Poster Thu, Jul 9, 2026 • 10:30 AM – 12:15 PM KST Coex: HALL A

Transformer Circuits Can Realize Clustering Algorithms

Kenneth Clarkson ⋅ Lior Horesh ⋅ Takuya Ito ⋅ Charlotte Park ⋅ Parikshit Ram

Project Page

Abstract

Although transformers are most commonly optimized as statistical sequence models, it is unclear to what extent they can implement and learn exact algorithmic computations. Here, we specify a transformer implementation from first principles that executes a fundamental and widely used method for $k$-means clustering: Lloyd's algorithm. We theoretically prove and empirically demonstrate that this implementation of a transformer architecture, which we term the _$k$-means transformer_, exactly implements Lloyd's algorithm for $k$-means clustering using the standard circuit mechanisms of modern transformers: attention block, residual connections, and feed-forward block. In learning experiments, we find that training this base architecture on $k$-means clustering yields a generalizable clustering algorithm that surpasses Lloyd's algorithm in terms of clustering quality.

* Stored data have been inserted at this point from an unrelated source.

Relaxed structures: Im-3m Cs(110) on I41md NbAs(101)

4 cells of Cs(110) on 5 of NbAs(101), with [1-11] along [1-5-1]; the film is strained by −0.9% and −0.9% in the plane and +0.5% along its normal. The learned potential PET-MAD placed the film on the substrate, for up to three pairs of terminations. DFT then relaxed up to 6 Å on each side of the interface, with the rest of the substrate held and the rest of the film rigid, and the same atoms of each slab alone.

The interface (As40Cs12Nb40), relaxed in r2SCAN+rVV10:
92
Lattice="-8.6339 -6.1083 0 8.6339 -6.1083 0 0 0 38.4" pbc="T T F"
Nb -5.182 -8.361 7.363
Nb -1.729 -8.361 7.363
Nb 1.725 -8.361 7.363
Nb 5.178 -8.361 7.363
Nb -0.002 -2.252 7.363
Nb -6.905 -6.129 8.062
Nb -3.452 -6.129 8.062
Nb 0.002 -6.129 8.062
Nb 3.455 -6.129 8.062
Nb 6.909 -6.129 8.062
As 0.001 -10.17 8.368
As -5.18 -4.061 8.368
As -1.726 -4.061 8.368
As 1.727 -4.061 8.368
As 5.181 -4.061 8.368
As -5.18 -7.309 9.573
As -1.726 -7.309 9.573
As 1.727 -7.309 9.573
As 5.181 -7.309 9.573
As 0 -1.2 9.573
Nb -1.727 -9.759 10.439
Nb 1.726 -9.759 10.439
Nb -3.454 -3.651 10.439
Nb -0.001 -3.651 10.439
Nb 3.453 -3.651 10.439
Nb -6.905 -6.916 11.416
Nb -3.451 -6.916 11.416
Nb 0.002 -6.916 11.416
Nb 3.456 -6.916 11.416
Nb 6.909 -6.916 11.416
As 0 -11.113 11.876
As -5.181 -5.005 11.876
As -1.727 -5.005 11.876
As 1.726 -5.005 11.876
As 5.18 -5.005 11.876
As -5.18 -8.387 12.714
As -1.727 -8.387 12.714
As 1.727 -8.387 12.714
As 5.18 -8.387 12.714
As 0 -2.279 12.714
Nb -1.727 -10.763 13.814
Nb 1.727 -10.763 13.814
Nb -3.454 -4.655 13.814
Nb 0 -4.655 13.814
Nb 3.454 -4.655 13.814
Nb 3.456 -7.945 14.648
Nb -1.729 -1.837 14.648
Nb -3.453 -7.941 14.652
Nb 0.002 -7.945 14.652
Nb 1.725 -1.837 14.652
As -0.004 -12.161 15.217
As -5.179 -6.052 15.222
As -1.728 -6.052 15.222
As 1.731 -6.052 15.217
As 5.181 -6.047 15.204
As -1.732 -9.35 16.019
As 1.735 -9.368 16.013
As -3.453 -3.262 16.019
As -0.007 -3.259 16.013
As 3.459 -3.242 16.019
Nb -6.912 -5.594 17.191
Nb -3.453 -5.599 17.211
Nb 0.006 -5.593 17.191
Nb 3.458 -5.569 17.189
Nb 6.904 -5.569 17.189
Nb 0.023 -8.926 17.917
Nb 3.436 -8.932 17.943
Nb -1.709 -2.824 17.944
Nb 1.704 -2.817 17.917
Nb -3.453 -8.923 17.955
As 5.181 -7.05 18.391
As 1.747 -7.023 18.511
As -0.018 -0.915 18.512
As -5.195 -7.032 18.561
As -1.71 -7.033 18.559
As 1.736 -10.388 19.4
As -1.666 -10.294 19.398
As -0.008 -4.279 19.4
As -3.453 -4.178 19.375
As 3.393 -4.186 19.398
Cs 0.47 -7.835 21.553
Cs -3.443 -6.719 21.565
Cs 5.174 -6.253 21.561
Cs 1.278 -1.722 21.551
Cs -3.263 -8.608 26.584
Cs -7.58 -5.553 26.584
Cs 1.054 -5.553 26.584
Cs -3.263 -2.499 26.584
Cs 1.055 -8.609 30.955
Cs -3.262 -5.555 30.955
Cs 5.372 -5.555 30.955
Cs 1.055 -2.501 30.955

The strained slab of Im-3m Cs(110) alone (Cs12), relaxed in r2SCAN+rVV10:
12
Lattice="-8.6339 -6.1083 0 8.6339 -6.1083 0 0 0 22.4" pbc="T T F"
Cs 1.073 -8.607 6.834
Cs 5.393 -5.552 6.813
Cs -3.245 -5.548 6.817
Cs 1.069 -2.517 6.843
Cs -3.238 -8.609 11.217
Cs -7.555 -5.555 11.217
Cs 1.079 -5.555 11.217
Cs -3.238 -2.501 11.217
Cs 1.08 -8.61 15.587
Cs -3.237 -5.556 15.587
Cs 5.397 -5.556 15.587
Cs 1.08 -2.502 15.587

The interface (As40Cs12Nb40), relaxed in r2SCAN+rVV10:
92
Lattice="-8.6339 -6.1083 0 8.6339 -6.1083 0 0 0 38.4" pbc="T T F"
As -5.204 -7.483 7.247
As -1.75 -7.483 7.247
As 1.703 -7.483 7.247
As 5.157 -7.483 7.247
As -0.023 -1.375 7.247
Nb -1.725 -9.634 8.517
Nb 1.729 -9.634 8.517
Nb -3.452 -3.526 8.517
Nb 0.002 -3.526 8.517
Nb 3.455 -3.526 8.517
Nb -6.91 -7.019 9.206
Nb -3.456 -7.019 9.206
Nb -0.003 -7.019 9.206
Nb 3.451 -7.019 9.206
Nb 6.904 -7.019 9.206
As 0.001 -11.181 9.738
As -5.18 -5.072 9.738
As -1.726 -5.072 9.738
As 1.727 -5.072 9.738
As 5.181 -5.072 9.738
As -5.184 -8.37 10.666
As -1.731 -8.37 10.666
As 1.723 -8.37 10.666
As 5.177 -8.37 10.666
As -0.004 -2.261 10.666
Nb -1.727 -10.768 11.721
Nb 1.727 -10.768 11.721
Nb -3.454 -4.66 11.721
Nb 0 -4.66 11.721
Nb 3.453 -4.66 11.721
Nb -3.453 -7.953 12.562
Nb 0 -7.953 12.562
Nb 3.454 -7.953 12.562
Nb -1.727 -1.845 12.562
Nb 1.727 -1.845 12.562
As 0 -12.174 13.118
As -5.18 -6.066 13.118
As -1.727 -6.066 13.118
As 1.727 -6.066 13.118
As 5.18 -6.066 13.118
As -1.727 -9.364 13.946
As 1.727 -9.364 13.946
As -3.454 -3.255 13.946
As 0 -3.255 13.946
As 3.454 -3.255 13.946
Nb -6.907 -5.633 15.038
Nb -3.45 -5.628 15.049
Nb 6.903 -5.627 15.049
Nb 0.002 -5.631 15.051
Nb 3.452 -5.631 15.052
Nb -3.455 -8.927 15.879
Nb -0.002 -8.931 15.884
Nb 3.455 -8.931 15.884
Nb -1.725 -2.818 15.879
Nb 1.727 -2.812 15.875
As -5.176 -7.033 16.437
As -1.724 -7.033 16.448
As 5.178 -7.033 16.448
As -0.005 -0.925 16.438
As 1.727 -7.034 16.456
As 1.726 -10.377 17.236
As -1.744 -10.351 17.261
As -3.438 -4.244 17.26
As 0.004 -4.24 17.255
As 3.451 -4.24 17.256
Nb -6.907 -6.625 18.344
Nb -3.461 -6.602 18.355
Nb -0.007 -6.59 18.374
Nb 3.459 -6.59 18.374
Nb 6.914 -6.601 18.355
Nb -3.48 -9.718 19.033
Nb 0.019 -9.741 18.996
Nb 3.434 -9.743 18.995
Nb -1.701 -3.614 19.031
Nb 1.727 -3.519 18.988
As -1.708 -7.982 19.796
As 5.162 -7.984 19.793
As 1.727 -7.955 19.863
As -5.156 -7.901 19.947
As -0.027 -1.795 19.943
Cs -6.93 -5.496 22.031
Cs 1.708 -5.012 22.042
Cs -2.826 -5.892 22.242
Cs 6.248 -5.897 22.245
Cs -1.647 -9.767 26.755
Cs -5.963 -6.712 26.755
Cs 2.67 -6.712 26.755
Cs -1.647 -3.658 26.755
Cs 2.672 -9.768 31.125
Cs -1.645 -6.714 31.125
Cs 6.989 -6.714 31.125
Cs 2.672 -3.66 31.125

Relaxed structures from a DFT study of 4H-SiC (P63mc) with P on 1.56% of the C sites (7.6×10²⁰ cm⁻³); periodic array of neutral dopants, site beside 4 Si (hexagonal), at the undoped r2SCAN lattice

They can include metastable forms, forms that only their symmetry keeps from distorting, and reference structures, such as a clean host or a free molecule. Many lattices were held, and may come from another functional.

A doped cell (63 C, 1 P and 64 Si atoms), relaxed in r2SCAN on the undoped crystal's lattice:
128
Lattice="0 0 10.0772 12.3113 0 0 -6.1556 10.6619 0" pbc="T T T"
Si 3.085 0.001 0.003
Si 6.148 0.001 0.003
Si 1.543 2.672 0.003
Si 4.617 2.665 0.003
Si 7.69 2.672 0.003
Si -3.077 5.331 0.001
Si 0 5.331 0.001
Si 3.074 5.324 0.003
Si 6.159 5.324 0.003
Si -1.539 7.996 0.001
C 0.026 0.015 1.841
C 9.207 0.015 1.841
C 4.617 7.966 1.841
C 3.082 0.002 1.889
C 6.152 0.002 1.889
C -1.539 2.665 1.893
C 1.542 2.668 1.889
C 4.617 2.665 1.889
C 7.691 2.668 1.889
C -3.078 5.331 1.889
C 0 5.331 1.889
C 3.078 5.327 1.889
C 6.156 5.327 1.889
C -4.617 7.997 1.893
C -1.539 7.996 1.889
C 1.54 7.997 1.893
Si 4.617 9.773 2.263
Si 0.006 1.784 2.511
Si 3.081 1.779 2.521
Si 6.153 1.779 2.521
Si 9.227 1.784 2.511
Si -1.539 4.445 2.521
Si 1.538 4.443 2.519
Si 4.617 4.439 2.521
Si 7.696 4.443 2.519
Si -3.076 7.107 2.521
Si -0.002 7.107 2.521
Si 3.075 7.099 2.511
Si 6.159 7.099 2.511
Si -4.607 9.775 2.511
Si -1.539 9.772 2.519
Si 1.53 9.775 2.511
C 0.023 1.819 4.411
C 3.083 1.78 4.416
C 6.151 1.78 4.416
C 9.21 1.819 4.411
C -1.539 4.444 4.414
C 1.535 4.445 4.413
C 4.617 4.437 4.416
C 7.699 4.445 4.413
C -3.076 7.107 4.414
C -0.002 7.107 4.414
C 3.053 7.067 4.411
C 6.18 7.067 4.411
C -4.569 9.773 4.411
C -1.539 9.769 4.413
C 1.491 9.773 4.411
P 4.617 9.773 4.418
Si 3.108 0.005 5.043
Si 6.125 0.005 5.043
Si -1.539 2.676 5.043
Si 1.558 2.69 5.043
Si 4.617 2.665 5.043
Si 7.675 2.69 5.043
Si -3.074 5.333 5.042
Si -0.003 5.333 5.042
Si 3.067 5.302 5.043
Si 6.167 5.302 5.043
Si -4.607 7.991 5.043
Si -1.539 7.992 5.042
Si 1.53 7.991 5.043
Si 0.212 0.123 5.128
Si 9.021 0.123 5.128
Si 4.617 7.751 5.128
C 3.085 0.001 6.93
C 6.148 0.001 6.93
C -1.539 2.669 6.926
C 1.543 2.671 6.93
C 4.617 2.665 6.931
C 7.69 2.671 6.93
C -3.078 5.331 6.928
C 0 5.331 6.928
C 3.075 5.324 6.93
C 6.159 5.324 6.93
C -4.614 7.995 6.926
C -1.539 7.996 6.928
C 1.536 7.995 6.926
C 0.026 0.015 6.971
C 9.208 0.015 6.971
C 4.617 7.966 6.971
Si 1.568 0.905 7.578
Si 4.617 0.889 7.565
Si 7.665 0.905 7.578
Si 10.772 0.9 7.559
Si 0.004 3.558 7.561
Si 3.078 3.554 7.565
Si 6.155 3.554 7.565
Si 9.23 3.558 7.561
Si -1.539 6.219 7.557
Si 1.537 6.214 7.561
Si 4.617 6.186 7.578
Si 7.696 6.214 7.561
Si -3.073 8.886 7.561
Si -0.005 8.886 7.561
Si 3.068 8.879 7.559
Si 6.166 8.879 7.559
C 10.772 0.892 9.445
C 3.075 8.883 9.445
C 6.159 8.883 9.445
C 1.559 0.9 9.454
C 4.617 0.89 9.456
C 7.675 0.9 9.454
C 0.001 3.553 9.455
C 3.079 3.553 9.456
C 6.154 3.553 9.456
C 9.233 3.553 9.455
C -1.539 6.219 9.453
C 1.54 6.219 9.455
C 4.617 6.197 9.454
C 7.694 6.219 9.455
C -3.078 8.886 9.455
C 0 8.886 9.455
Si 0.019 0.011 10.038
Si 9.214 0.011 10.038
Si 4.617 7.974 10.038
Si -1.539 2.668 10.076
Si -4.615 7.995 10.076
Si 1.537 7.995 10.076

A doped cell (63 C, 1 P and 64 Si atoms), relaxed in r2SCAN on the undoped crystal's lattice:
128
Lattice="0 0 10.0772 12.3113 0 0 -6.1556 10.6619 0" pbc="T T T"
Si 6.156 0 -0.001
Si 4.617 2.666 0.004
Si 7.694 2.666 0.004
Si -3.078 5.331 -0.001
Si 0 5.336 0.002
Si 3.078 5.331 -0.001
Si 6.156 5.33 0.004
Si -1.534 7.994 0.002
Si 1.534 7.994 0.002
P 0 0 1.871
C 3.126 0.003 1.886
C 6.156 0.005 1.886
C 9.186 0.003 1.886
C 1.565 2.705 1.886
C 4.619 2.667 1.892
C 7.692 2.667 1.892
C 10.746 2.705 1.886
C 0 5.335 1.89
C 3.082 5.329 1.886
C 6.156 5.329 1.892
C 9.229 5.329 1.886
C -1.536 7.995 1.89
C 1.536 7.995 1.89
C 4.596 7.954 1.886
C 7.716 7.954 1.886
Si 3.087 1.782 2.526
Si 6.156 1.781 2.523
Si 9.224 1.782 2.526
Si 4.62 4.441 2.523
Si 7.691 4.441 2.523
Si -1.552 4.47 2.52
Si 1.552 4.47 2.52
Si -3.06 7.083 2.52
Si 0 7.108 2.517
Si 3.06 7.083 2.52
Si 6.156 7.097 2.526
Si -1.509 9.77 2.52
Si 1.509 9.77 2.52
Si 0 2.018 2.6
Si -4.408 9.653 2.6
Si 4.408 9.653 2.6
C 3.077 1.776 4.419
C 6.156 1.776 4.417
C 9.234 1.776 4.419
C -1.541 4.45 4.413
C 1.541 4.45 4.413
C 4.616 4.443 4.417
C 7.695 4.443 4.417
C -3.073 7.103 4.413
C 0 7.108 4.413
C 3.073 7.103 4.413
C 6.156 7.109 4.419
C -1.532 9.772 4.413
C 1.532 9.772 4.413
C 0 1.809 4.452
C -4.589 9.758 4.452
C 4.589 9.758 4.452
Si 0 0 5.023
Si 6.156 0.001 5.044
Si 4.62 2.667 5.042
Si 7.692 2.667 5.042
Si 0 5.335 5.04
Si 3.079 5.33 5.044
Si 6.156 5.328 5.042
Si 9.232 5.33 5.044
Si -1.535 7.994 5.04
Si 1.535 7.994 5.04
Si 3.1 0.003 5.053
Si 9.211 0.003 5.053
Si 1.552 2.684 5.053
Si 10.759 2.684 5.053
Si 4.608 7.976 5.053
Si 7.704 7.976 5.053
C 0 0 6.918
C 6.156 0 6.93
C -1.545 2.679 6.927
C 1.545 2.679 6.927
C 4.618 2.666 6.929
C 7.693 2.666 6.929
C -3.078 5.331 6.93
C 0 5.333 6.928
C 3.078 5.331 6.93
C 6.156 5.329 6.929
C -4.608 7.985 6.927
C -1.538 7.996 6.928
C 1.538 7.996 6.928
C 4.608 7.985 6.927
C -3.064 10.66 6.927
C 3.064 10.66 6.927
Si 1.561 0.902 7.52
Si 10.75 0.902 7.52
Si 6.156 8.859 7.52
Si 4.624 0.892 7.563
Si 7.687 0.892 7.563
Si 0 3.559 7.558
Si 3.084 3.559 7.563
Si 6.156 3.554 7.562
Si 9.227 3.559 7.563
Si -1.539 6.219 7.56
Si 1.539 6.219 7.56
Si 4.616 6.211 7.563
Si 7.695 6.211 7.563
Si -3.073 8.882 7.558
Si 0 8.885 7.56
Si 3.073 8.882 7.558
C 1.566 0.904 9.406
C 10.745 0.904 9.406
C 6.156 8.853 9.406
C 4.62 0.89 9.454
C 7.691 0.89 9.454
C 0 3.556 9.453
C 3.081 3.556 9.454
C 6.156 3.554 9.456
C 9.23 3.556 9.454
C -1.54 6.219 9.454
C 1.54 6.219 9.454
C 4.617 6.215 9.454
C 7.695 6.215 9.454
C -3.076 8.884 9.453
C 0 8.886 9.454
C 3.076 8.884 9.453
Si 0 0 9.801
Si -1.543 2.676 10.07
Si 1.543 2.676 10.07
Si -4.61 7.988 10.07
Si 4.61 7.988 10.07
Si -3.067 10.66 10.07
Si 3.067 10.66 10.07
Relaxed structures: Cs7Fe4F15

In Cs7Fe4F15, one Fe atom in 8 (site 1 of 2) was replaced by Al or Ga. All runs used one cell of 52 atoms, in which the atoms and the lattice relaxed.

Cs7Fe4F15 (P21/c), spin-polarized, relaxed in r2SCAN:
{"group": "P2_1/c", "cell": {"a": 7.856, "b": 11.068, "c": 11.695, "beta": 91.96}, "sites": [["Cs", "2a", 0, 0, 0], ["Cs", "4e", 0.154, 0.6539, 0.8063], ["Cs", "4e", 0.329, 0.5033, 0.1653], ["Cs", "4e", 0.4955, 0.6814, 0.5286], ["F", "2c", 0, 0, 0.5], ["F", "4e", 0.0161, 0.0987, 0.252], ["F", "4e", 0.1417, 0.7377, 0.0601], ["F", "4e", 0.1757, 0.2366, 0.5796], ["F", "4e", 0.183, 0.1865, 0.8287], ["F", "4e", 0.3143, 0.091, 0.3971], ["F", "4e", 0.3302, 0.0239, 0.146], ["F", "4e", 0.4959, 0.2498, 0.2223], ["Fe", "4e", 0.0804, 0.162, 0.4243], ["Fe", "4e", 0.2626, 0.1721, 0.2263]]}

Cs7Fe4F15 (P21/c), spin-polarized, relaxed in PBEsol:
{"group": "P2_1/c", "cell": {"a": 7.849, "b": 10.995, "c": 11.31, "beta": 91.1}, "sites": [["Cs", "2a", 0, 0, 0], ["Cs", "4e", 0.1614, 0.6541, 0.8045], ["Cs", "4e", 0.3275, 0.501, 0.1637], ["Cs", "4e", 0.4969, 0.6799, 0.5276], ["F", "2c", 0, 0, 0.5], ["F", "4e", 0.0091, 0.0987, 0.2533], ["F", "4e", 0.1465, 0.7358, 0.0577], ["F", "4e", 0.169, 0.2382, 0.5825], ["F", "4e", 0.1724, 0.1789, 0.836], ["F", "4e", 0.322, 0.0866, 0.4028], ["F", "4e", 0.3301, 0.0246, 0.1464], ["F", "4e", 0.4859, 0.2458, 0.2247], ["Fe", "4e", 0.0832, 0.1632, 0.424], ["Fe", "4e", 0.2533, 0.1716, 0.2354]]}

Al substituting for Fe (site 1 of 2) in Cs7Fe4F15 (P21/c), 1 in 8, spin-polarized, relaxed in r2SCAN:
52
Lattice="7.8879 -0.0273 0.0264 -0.0381 11.0208 -0.0102 -0.4052 -0.0101 11.5979" pbc="T T T"
Cs 3.9 9.046 0.356
F 1.102 8.15 0.733
Fe 7.236 7.259 0.848
F 1.421 2.729 1.161
F 5.368 6.499 1.153
F 2.488 0.434 1.814
Cs 2.505 5.573 1.845
F 6.382 8.929 2.01
Cs 6.527 3.809 2.214
F 3.58 2.624 2.619
Al 1.94 1.906 2.668
F 7.664 6.541 2.847
F 0.242 1.197 2.91
Fe 5.687 7.375 3.167
F 3.821 8.265 3.256
Cs 1.066 9.289 3.602
F 1.321 3.341 3.684
Cs 5.114 10.979 3.943
F 5.067 5.757 4.073
F 2.298 1.119 4.331
F 6.32 8.386 4.898
Fe 0.361 1.821 5.038
F 6.439 2.548 5.013
Cs 3.747 3.544 5.553
Cs -0.198 5.526 5.801
F -0.24 11.006 5.851
Cs 3.669 7.505 6.175
F 0.899 8.373 6.508
F 1.141 2.567 6.733
Fe 6.969 9.192 6.707
F 5.087 10.072 6.917
F 2.337 5.243 7.498
F 6.233 7.47 7.709
Cs 2.298 10.964 7.797
Cs 6.341 1.662 8.109
F 3.587 2.793 8.414
Fe 1.704 3.609 8.545
F -0.277 4.391 8.621
F 7.457 9.875 8.672
Fe 5.511 9.112 8.895
F 3.66 8.327 9.049
Cs 0.901 7.152 9.339
F 1.072 1.909 9.689
Cs 4.954 5.48 9.651
F 4.846 10.74 9.94
F 2.186 4.509 10.521
Fe 0.287 3.69 10.619
F 6.157 8.106 10.676
F 6.399 2.819 10.996
Cs 3.605 1.991 11.223
Cs 7.422 10.947 11.548
F -0.412 5.475 11.578

Al substituting for Fe (site 1 of 2) in Cs7Fe4F15 (P21/c), 1 in 8, spin-polarized, relaxed in PBEsol:
52
Lattice="7.8306 0.0048 0.1005 0.0068 10.9829 -0.0291 -0.2926 -0.0314 11.3543" pbc="T T T"
F 0.01 5.47 -0.009
Cs 3.93 9.009 0.343
F 1.134 8.112 0.687
Fe 7.121 7.287 0.978
F 1.431 2.751 1.112
F 5.236 6.366 1.098
F 2.506 0.431 1.743
Cs 2.511 5.583 1.829
F 6.487 9.1 1.984
Cs 6.503 3.835 2.247
Al 1.952 1.898 2.613
F 3.598 2.618 2.579
F 0.254 1.174 2.837
F 7.728 6.562 2.908
Fe 5.789 7.368 2.996
F 3.957 8.222 3.133
Cs 1.169 9.241 3.485
F 1.328 3.318 3.649
Cs 5.21 10.93 3.909
F 5.12 5.743 4.009
F 2.309 1.092 4.282
F 6.391 8.361 4.839
Fe 0.385 1.783 4.96
F 6.448 2.595 5.057
Cs 3.751 3.552 5.439
Cs 7.672 5.551 5.763
F 7.678 10.949 5.82
Cs 3.771 7.462 6.022
F 0.993 8.341 6.331
F 1.149 2.563 6.672
Fe 6.983 9.166 6.658
F 5.086 10.084 6.786
F 2.349 5.209 7.375
F 6.329 7.394 7.649
Cs 2.369 10.917 7.608
Cs 6.361 1.674 8.011
F 3.61 2.801 8.263
Fe 1.736 3.602 8.409
F 7.588 4.381 8.569
F 7.577 9.835 8.58
Fe 5.626 9.077 8.695
F 3.786 8.283 8.817
Cs 1.018 7.132 9.17
F 1.18 1.912 9.563
Cs 5.023 5.48 9.552
F 4.997 10.695 9.713
Fe 0.411 3.701 10.403
F 2.315 4.455 10.365
F 6.22 8.094 10.517
F 6.482 2.828 10.803
Cs 3.733 1.967 11.012
Cs 7.54 10.882 11.376

Ga substituting for Fe (site 1 of 2) in Cs7Fe4F15 (P21/c), 1 in 8, spin-polarized, relaxed in r2SCAN:
52
Lattice="7.8967 -0.0335 0.0261 -0.0469 11.0403 -0.0112 -0.4059 -0.011 11.6112" pbc="T T T"
Cs 3.908 9.044 0.343
F 1.096 8.161 0.726
Fe 7.238 7.266 0.845
F 1.393 2.768 1.1
F 5.372 6.504 1.152
F 2.519 0.363 1.778
Cs 2.501 5.595 1.842
F 6.386 8.934 2.014
Cs 6.534 3.819 2.222
F 3.658 2.652 2.62
Ga 1.942 1.901 2.675
F 7.664 6.552 2.846
F 0.171 1.162 2.94
Fe 5.686 7.382 3.169
F 3.82 8.267 3.252
Cs 1.061 9.287 3.609
F 1.296 3.394 3.74
Cs 5.126 10.986 3.956
F 5.066 5.763 4.073
F 2.306 1.081 4.415
F 6.318 8.39 4.904
F 6.443 2.572 5.041
Fe 0.346 1.82 5.073
Cs 3.751 3.555 5.57
Cs -0.207 5.544 5.807
F -0.245 11.014 5.853
Cs 3.667 7.516 6.181
F 0.893 8.385 6.514
Fe 6.967 9.198 6.718
F 1.138 2.584 6.756
F 5.083 10.086 6.919
F 2.334 5.256 7.512
F 6.235 7.474 7.719
Cs 2.29 10.982 7.791
Cs 6.348 1.658 8.114
F 3.588 2.8 8.423
Fe 1.704 3.618 8.549
F -0.273 4.404 8.635
F 7.462 9.888 8.678
Fe 5.512 9.124 8.894
F 3.659 8.336 9.051
Cs 0.895 7.171 9.343
F 1.072 1.922 9.693
Cs 4.957 5.492 9.662
F 4.847 10.753 9.943
F 2.178 4.512 10.518
Fe 0.276 3.699 10.627
F 6.16 8.115 10.684
F 6.4 2.823 11
Cs 3.613 1.989 11.219
Cs 7.413 10.946 11.549
F -0.419 5.487 11.584

Ga substituting for Fe (site 1 of 2) in Cs7Fe4F15 (P21/c), 1 in 8, spin-polarized, relaxed in PBEsol:
52
Lattice="7.8357 0.0036 0.1025 0.0051 11.0053 -0.0355 -0.2899 -0.0382 11.3714" pbc="T T T"
Cs 3.939 9.011 0.325
F 1.134 8.127 0.681
Fe 7.13 7.3 0.969
F 1.407 2.799 1.058
F 5.247 6.385 1.104
F 2.541 0.36 1.71
Cs 2.511 5.607 1.828
F 6.493 9.102 1.978
Cs 6.512 3.849 2.248
Ga 1.961 1.893 2.621
F 3.684 2.643 2.585
F 0.188 1.139 2.866
F 7.726 6.58 2.902
Fe 5.788 7.378 3.005
F 3.959 8.225 3.13
Cs 1.166 9.247 3.491
F 1.308 3.371 3.714
Cs 5.222 10.939 3.913
F 5.123 5.753 4.017
F 2.317 1.057 4.373
F 6.386 8.365 4.839
Fe 0.376 1.78 4.994
F 6.452 2.6 5.066
Cs 3.763 3.562 5.465
Cs 7.676 5.557 5.775
F 7.684 10.958 5.816
Cs 3.77 7.476 6.032
F 0.982 8.345 6.342
F 1.153 2.572 6.687
Fe 6.978 9.172 6.666
F 5.093 10.112 6.794
F 2.355 5.22 7.387
Cs 2.369 10.937 7.606
F 6.332 7.392 7.659
Cs 6.371 1.671 8.023
F 3.614 2.812 8.278
Fe 1.737 3.61 8.423
F 7.591 4.391 8.573
F 7.577 9.86 8.583
Fe 5.634 9.086 8.694
F 3.793 8.293 8.82
Cs 1.019 7.145 9.173
F 1.178 1.913 9.572
Cs 5.029 5.481 9.556
F 5.002 10.708 9.72
Fe 0.413 3.714 10.403
F 2.317 4.469 10.375
F 6.232 8.097 10.527
F 6.485 2.841 10.803
Cs 3.741 1.968 11.009
F -0.28 5.455 11.352
Cs 7.536 10.89 11.373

Finally, we demonstrate that interpretable alterations (e.g., inclusion of layer normalizations) to this architecture yields diverse and novel variants of clustering algorithms, including soft $k$-means, spherical $k$-means, trimmed $k$-means. Overall, our results show that transformer circuit mechanisms can instantiate exact algorithmic routines for clustering, while simultaneously providing an effective learnable model.